Johannesburg’s central business district has for years been home not to giant gleaming skyscrapers housing growth-inducing businesses, but to abandoned buildings filled with impoverished former township-dwellers. The residents sought refuge here after international anti-apartheid sanctions crippled Johannesburg’s economy in the 1980’s. It is still a shocking sight to behold.
However, in one area of town these once-forgotten areas are enjoying a sense of revival, thanks to the Maboneng precinct project.
A success story of urban regeneration, Maboneng, meaning ‘Place of Light’, is a privately developed urban neighbourhood on the east side of Johannesburg’s CBD and home to a thriving community of creative factory spaces, trendy loft apartments, restaurants and more.
On my trip to the capital last year, I visited a popular addition to the neighbourhood: the Arts on Main Sunday market. According to the South Africa tourism board, “The Arts on Main development is as much about paying homage to Johannesburg’s history as it is a vote of confidence in the future of the city and its vibrant community of artists”.

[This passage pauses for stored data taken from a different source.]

{"formula": "Ca3In2O6", "sg": "Pmc21", "xc": "ML-DFT-r2SCAN", "refractive index": 2.0}
{"formula": "Y2Ti2O5S2", "sg": "I4/mmm", "xc": "ML-DFT-HSE06", "refractive index": 2.4}
{"formula": "Cs2Hg(TeO3)2", "sg": "C2/m", "xc": "ML-r²SCAN+U and HSE06", "refractive index": 1.8}
{"formula": "CaTlS2F", "sg": "P4/nmm", "xc": "ML-r²SCAN and r²SCAN+rVV10", "refractive index": 2.8}
{"formula": "SbPSe3", "sg": "Pnma", "xc": "ML-r²SCAN and r²SCAN+rVV10", "refractive index": 4.3}
{"formula": "C8H14O10S2", "sg": "P21", "xc": "ML-DFT-HSE06", "refractive index": 1.56}
{"formula": "LiBaGaAs2", "sg": "C2/m", "xc": "ML-DFT-HSE06", "refractive index": 3.1}
{"formula": "BaCuFeO3", "sg": "Ima2", "xc": "ML-DFT-r2SCAN", "refractive index": 2.3}
{"formula": "Co3O2(SiO3)", "sg": "Pbam", "xc": "ML-DFT-HSE06", "refractive index": 2.0}
{"formula": "Li2Se2O7", "sg": "P-1", "xc": "ML-DFT-HSE06", "refractive index": 1.59}
{"formula": "ScGaO3", "sg": "Cm", "xc": "ML-DFT-HSE06", "refractive index": 1.9}
{"formula": "MgO2", "sg": "Pna21", "xc": "ML-DFT-HSE06", "refractive index": 1.65}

Predictions of a model fitted to DFT for materials that may not exist.

NaGaH4 (sodium tetrahydridogallate) (space group I4_1/a, tetragonal) by ML-r2SCAN + spin-orbit coupling → E_g (r2SCAN+SOC) 5.17 eV
Li5MnN4 (space group Pmmn, orthorhombic) by ML-r2SCAN + spin-orbit coupling → E_g (r2SCAN+SOC) 1.26 eV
ML estimates for known or invented materials

* strontium tantalum gallium oxide (SrTaGaO5) (space group P-1): ML-HSE06 hybrid DFT estimated bandgap 5.26 eV
* Zr0.64La0.22Hf0.14O1.89 glass: ML-r2SCAN+rVV10 (remark: a learned potential made the glass) Young's modulus 123 GPa
* hafnium iron selenide (HfFeSe) (space group Imma): ML-r2SCAN meta-GGA estimated bandgap 0.00 eV
* strontium bismuth fluoride (Sr4Bi3F17) (space group P1): ML-r2SCAN, quasi-harmonic to first order α_V/3 at 300 K (r2SCAN) 19.5 ppm/°C
* Ni3Sn4(001) (C2/m) contact on ZnS(110) (F-43m): ML-r2SCAN+rVV10 with HSE06 band edges (remark: this method failed a lab check) n-SBH 1.59 eV
* Pb0.59Zr0.41O1.41 glass: ML-r2SCAN meta-GGA (remark: a learned potential made the glass) ε_s 22.0
* TlEr2W2O8(GaO4) (space group C2/c): ML-PBE0 high-frequency dielectric constant ε_∞ 4.25
* ZnS(110) (F-43m)/Cu2O(110) (Pn-3m) interface, coincidence cell 2: ML-r2SCAN+rVV10 with HSE06 band edges ΔE_v (ZnS relative to Cu2O) -1.16 eV
* AgMg2GaS4 (space group I-42m), neutral S vacancy, S-rich: ML-r2SCAN+rVV10 E_f 3.38 eV
* Cs3NbTe2Se2(210) (space group Pnma): ML-r2SCAN+rVV10 E_surf 0.25 J/m^2
* SmPtSi (space group P63/mmc): ML-r2SCAN meta-GGA electrical resistivity at 300 K 41.1 uOhm cm
* TbSbBa (space group Pnma): ML-r2SCAN meta-GGA modulus of rigidity (G) 20.2 GPa
* Sr12P6O (space group R-3): ML-r2SCAN meta-GGA ω_p 1.00 eV
* tungsten selenide (W3Se10) (space group C2), Li_Se defect: ML-HSE06 hybrid DFT (remark: further charges may be stable) transition level ε(0/−1) measured from the VBM 0.88 eV
* barium mercury nickel oxide (Ba2HgNiO6) (space group Fm-3m): ML-r2SCAN+U ω_p 2.75 eV
* YAsSe3 (space group P21/m): ML-r2SCAN+rVV10 modulus of rigidity (G) 16.8 GPa
* arsenene monolayer supported on Cu3Au(111): ML-r2SCAN+rVV10 unrelaxed W_sep 1.07 J/m^2
* amorphous SiO2/HfO2 with an oxide layer of 50% Sr and 50% U: ML-r2SCAN meta-GGA (remark: a learned potential made the glass; this method failed a lab check; the HfO2 is largely crystalline) threshold voltage shift ΔV_th -0.481 V
* yttrium zinc selenide (Y2Zn2Se5) (space group C2221), (001) face: ML-r2SCAN+rVV10 E_surf 0.62 J/m^2
* In0.24Zr0.24Te0.23Se0.29 glass: ML-r2SCAN with HSE06's shift (remark: a learned potential made the glass; this method failed a lab check) estimated optical band gap (Tauc) 1.29 eV
* Sr2ZrAl2In2CN8 (space group P-1), neutral N vacancy, N-rich: ML-r2SCAN meta-GGA E_f 2.13 eV
* a-SiO2/a-HfO2 (oxide layer: 75% Tb + 25% Tc): ML-r2SCAN meta-GGA (remark: a learned potential made the glass; this method failed a lab check; the HfO2 is largely crystalline) threshold voltage shift ΔV_th -0.350 V
* crystalline V/amorphous SiO2 interface: ML-r2SCAN meta-GGA (remark: a learned potential made the glass) rigid work of separation 2.91 J/m^2
* BaY2Mg3 (space group Immm): ML-HSE06 hybrid DFT estimated bandgap 0.00 eV
* TiSi(110) (Pnma) contact on Dy2O2Te(102) (I4/mmm): ML-r2SCAN+rVV10 with HSE06 band edges (remark: this method failed a lab check; 4f levels left out) n-SBH 0.57 eV
* GeSe(100) (Pnma)/CaSnO3(01-12) (R-3) interface, coincidence cell 4: ML-r2SCAN+rVV10 with HSE06 band edges ΔE_v (GeSe relative to CaSnO3) 3.14 eV
* Ag2ZnSnS4(001) (I-42m)/Sr3Ti2O7(001) (I4/mmm) interface: ML-r2SCAN+rVV10 (remark: this method failed a lab check) work of separation 0.76 J/m^2
* Sn0.19Se0.81 glass: ML-r2SCAN+rVV10 (remark: a learned potential made the glass) ΔE_f -0.11 eV/atom
* sodium lithium thallium fluoride (Na5LiTl2F12) (space group R3): ML-r2SCAN meta-GGA bulk modulus B 46.0 GPa
* amorphous Ge45Hf30Te17Ti8 oxide: ML-r2SCAN+rVV10 (remark: a learned potential made the glass) Young's modulus 74 GPa
* SrTiN2(001) (P4/nmm)/Ba2ZnAs2(010) (Ibam) interface: ML-r2SCAN+rVV10 (remark: this method failed a lab check) work of separation 0.61 J/m^2
* rhodium palladium boride (RhPd15B8) (space group Cm): ML-r2SCAN meta-GGA estimated bandgap 0.00 eV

Machine-learning estimates for materials that may not exist (not calculations)

Q: What does ML-r2SCAN give for the (511) surface of Mn2N5Ga (Cmmm)?
A: The work function is 4.63 eV.

Q: What does ML-PBEsol give for the (10-10) face of Sc1 Tc2 (#194)?
A: The work function is 3.63 eV.

Q: What does ML-r2SCAN give for the (130) surface of Zr3AsP (Cmcm)?
A: The work function is 3.70 eV.

Task: estimate the ML-r2SCAN result for the (11-20) face of Be1 Co3 Ge3 Ni2 (#193).
Answer: work function 4.79 eV

Task: estimate the ML-r2SCAN+rVV10 result for the (-211) face of Cd2 Li13 (#2).
Answer: work function 3.24 eV

Q: What does ML-r2SCAN give for the (110) surface of Si5Rh4Au6 (P42/n)?
A: The work function is 4.84 eV.

Task: estimate the ML-r2SCAN result for the (110) surface of IrGaGe (F-43m).
Answer: work function 4.72 eV

Q: What does ML-r2SCAN give for the (102) face of Ni1 Rh2 Se5 Si4 Tb2 (#62)?
A: The work function is 4.42 eV.

Task: estimate the ML-r2SCAN result for the (151) face of Al5 Ca1 Sr2 (#63).
Answer: work function 3.11 eV

Q: What does ML-r2SCAN give for the (101) face of H1 O8 Sr9 (#139)?
A: The work function is 2.71 eV.

Task: estimate the ML-r2SCAN result for the (001) face of Ca1 In2 Rh1 (#71).
Answer: work function 2.91 eV

Task: estimate the ML-r2SCAN+rVV10 result for the (001) face of In3 Mg1 Sc4 (#51).
Answer: work function 3.84 eV

Task: estimate the ML-r2SCAN+rVV10 result for the (311) surface of InSb (Fm-3m).
Answer: work function 4.52 eV

Task: estimate the ML-r2SCAN result for the (150) face of Cd1 Hf2 Sb1 (#63).
Answer: work function 4.08 eV

Q: What does ML-r2SCAN give for the (10-11) face of La1 Zn5 (#191)?
A: The work function is 4.04 eV.

Q: What does ML-r2SCAN+rVV10 give for the (100) face of Cu3 Mg3 Pt3 Sc1 Y2 (#216)?
A: The work function is 3.78 eV.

Learned estimates of DFT results for real and hypothetical materials (not first-principles results)

ML-r²SCAN+rVV10 with HSE06 band edges predicts that Al (001)/GeO₂ (0001) (quartz type) has an electron barrier of 0.34 eV.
single-layer PtTe₂ on an Os(0001) electrode by ML-r2SCAN+rVV10 -> work of adhesion W_adh for rigid separation 1.8 J/m^2
single-layer BiOI on a ZrSiS electrode by ML-r2SCAN+rVV10 -> work of adhesion W_adh for rigid separation 0.3 J/m^2
single-layer SnSe₂ on a Co(0001) electrode by ML-r2SCAN+rVV10 -> work of adhesion W_adh for rigid separation 3.3 J/m^2
single-layer α-In₂Se₃ (tetrahedral In down) on a Sn(101) electrode by ML-r2SCAN+rVV10 -> work of adhesion W_adh for rigid separation 0.3 J/m^2
single-layer WS₂ on a ZrSiSe electrode by ML-r2SCAN+rVV10 -> work of adhesion W_adh for rigid separation 0.3 J/m^2
monolayer PtTe2 on Pt(111) by ML-r2SCAN+rVV10 -> work of adhesion W_adh for rigid separation 1.8 J/m^2
single-layer SnS₂ on a Zn(0001) electrode by ML-r2SCAN+rVV10 -> work of adhesion W_adh for rigid separation 0.5 J/m^2
single-layer SnO on a PtTe₂ electrode by ML-r2SCAN+rVV10 -> work of adhesion W_adh for rigid separation 0.2 J/m^2
monolayer Bi2Se3 on Pb(110) by ML-r2SCAN+rVV10 -> work of adhesion W_adh for rigid separation 0.5 J/m^2
monolayer Bi2Se3 on Mg(0001) by ML-r2SCAN+rVV10 -> work of adhesion W_adh for rigid separation 2.1 J/m^2
single-layer GaSe on a Cr(110) electrode by ML-r2SCAN+rVV10 -> work of adhesion W_adh for rigid separation 1.4 J/m^2
single-layer WSSe (Se side down) on a Rh(100) electrode by ML-r2SCAN+rVV10 -> work of adhesion W_adh for rigid separation 1.4 J/m^2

# Machine-learning estimates for real and hypothetical materials (not simulated directly)

With ML-HSE06 + SOC, we obtain for In0.1875Al0.625Ga0.1875As/GaAs on GaAs(001) (remark: this method failed a lab check) a valence band discontinuity ΔE_v (positive if higher in In0.1875Al0.625Ga0.1875As) of -0.28 eV.
Calculations on the junction between Zn0.4375Cd0.5625Se and In0.4375Al0.5625As, (001) orientation, at the in-plane lattice constant of InP with ML-HSE06 + SOC (remark: this method failed a lab check) yield a valence band discontinuity ΔE_v (positive if higher in Zn0.4375Cd0.5625Se) of -0.58 eV.
With ML-HSE06 + SOC, we obtain for the junction between InAs0.8125Sb0.1875 and Hg0.375Zn0.125Cd0.5Se0.5625Te0.4375, (001) orientation, at the in-plane lattice constant of GaSb (remark: this method failed a lab check) a valence band discontinuity ΔE_v (positive if higher in InAs0.8125Sb0.1875) of 0.27 eV.
Calculations on the junction between AlSb and In0.3125Al0.6875As0.5625Sb0.4375, (110) orientation, at the in-plane lattice constant of InAs with ML-HSE06 + SOC (remark: this method failed a lab check) yield a valence band discontinuity ΔE_v (positive if higher in AlSb) of 0.18 eV.
With ML-HSE06 + SOC, we obtain for In0.5625Ga0.4375As/Al0.75Ga0.25Sb on InP(001) (remark: this method failed a lab check) a valence band discontinuity ΔE_v (positive if higher in In0.5625Ga0.4375As) of -0.54 eV.
Calculations on the junction between In0.875Ga0.125As and In0.25Ga0.75P0.375Sb0.625, (110) orientation, at the in-plane lattice constant of InAs0.4375P0.5625 with ML-HSE06 + SOC (remark: this method failed a lab check) yield a valence band discontinuity ΔE_v (positive if higher in In0.875Ga0.125As) of -0.34 eV.
With ML-HSE06 + SOC, we obtain for the junction between Zn0.6875Cd0.3125Se and Zn0.5625Cd0.1875Mg0.25Se, (001) orientation, at the in-plane lattice constant of Zn0.875Cd0.125Se (remark: this method failed a lab check) a valence band discontinuity ΔE_v (positive if higher in Zn0.6875Cd0.3125Se) of 0.22 eV.
With ML-HSE06 + SOC, we obtain for the junction between In0.5Ga0.5As0.875Sb0.125 and Al0.8125Ga0.1875Sb, (001) orientation, at the in-plane lattice constant of InAs (remark: this method failed a lab check) a valence band discontinuity ΔE_v (positive if higher in In0.5Ga0.5As0.875Sb0.125) of -0.04 eV.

{"compound": "HfCoSn(120)", "space_group": "Pmm2, orthorhombic", "method": "ML-DFT-r2SCAN", "work function [eV]": 4.19}
{"compound": "Na3YSc2Se6", "space_group": "C2/m, monoclinic", "method": "ML-r2SCAN+rVV10", "energy of formation [eV per atom]": -1.90}
{"compound": "Rb2CdO2", "space_group": "I4/mmm", "system": "(100) surface", "method": "ML-r2SCAN+rVV10", "ionization potential [eV]": 3.23}
{"compound": "GaAl2As3O12", "space_group": "I-4", "method": "ML-DFT-HSE06", "predicted band gap [eV]": 5.93}
{"compound": "Fd-3m Si(100) on Fm-3m Mg2Ge(111)", "method": "ML-r2SCAN+rVV10", "remark": "this method failed a lab check", "work of separation [J/m²]": 1.32}
{"compound": "Mg3N2", "space_group": "Ia-3", "system": "N vacancy", "method": "ML-DD-RSH-CAM", "remark": "further charges may be stable", "transition level above valence band (+1/0) [eV]": 3.29}
{"compound": "La0.5Y0.5Al0.5Sc0.5O3/CaSn0.25Ti0.75O3, (001) orientation, at the in-plane lattice constant of Sr0.5Pb0.5Sn0.75Ti0.25O3", "method": "an ML model of a dielectric-dependent hybrid with spin–orbit coupling", "remark": "this method failed a lab check", "electron barrier from the first layer into the second [eV]": -2.56}
{"compound": "non-crystalline silicon lanthanum yttrium oxynitride (Si0.61La0.24Y0.15O0.979N0.551)", "method": "an ML model of a learned potential", "density [g/cm³]": 4.20}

The harsh juxtaposition of empty, derelict office blocks next to the grimy coolness of the renovated 1911 warehouse where Arts on Main is held is a defiant statement by the founders: we can breathe life and community that is diverse, arty and modern back into our city.
Jam-packed full of world foods, art, fashion and reclaimed vintagy-goods, the atmosphere at the market was buzzy and friendly. In the leafy courtyard, diners enjoy the temperate Jo’Burg climate, sitting under olive trees and taking advantage of the full breakfast menu and homemade lemonade from Canteen restaurant. Inside, a collection of some of the best South African contemporary art galleries reside, including the Goodman Gallery, the Seippel Gallery and Bailey’s African History Archives, which holds more than 40 years’ of South African photographic history.
Around the corner is Main Street Life, the younger of Maboneng’s two developments, which opened in 2010. The top floor is taken up by the 12 Decades Johannesburg Art Hotel, where each individually designed room represents one of the past 12 decades of Johannesburg’s history. Main Street Life also includes a rooftop events venue and shops. On the ground floor, Johannesburg’s independent cinema, the Bioscope, screens local, international and classic films.
Johannesburg is changing. Proud to be a country that has overcome monstrosity with immense positivity, respect and strength, there is a sense of ambition among Jo’Burgers to turn their city around. The Maboneng precinct is proof that Jo’Burg’s citizens have the gumption to take darkness and turn it into light: something positive, exciting and collaborative. The results are inspiring.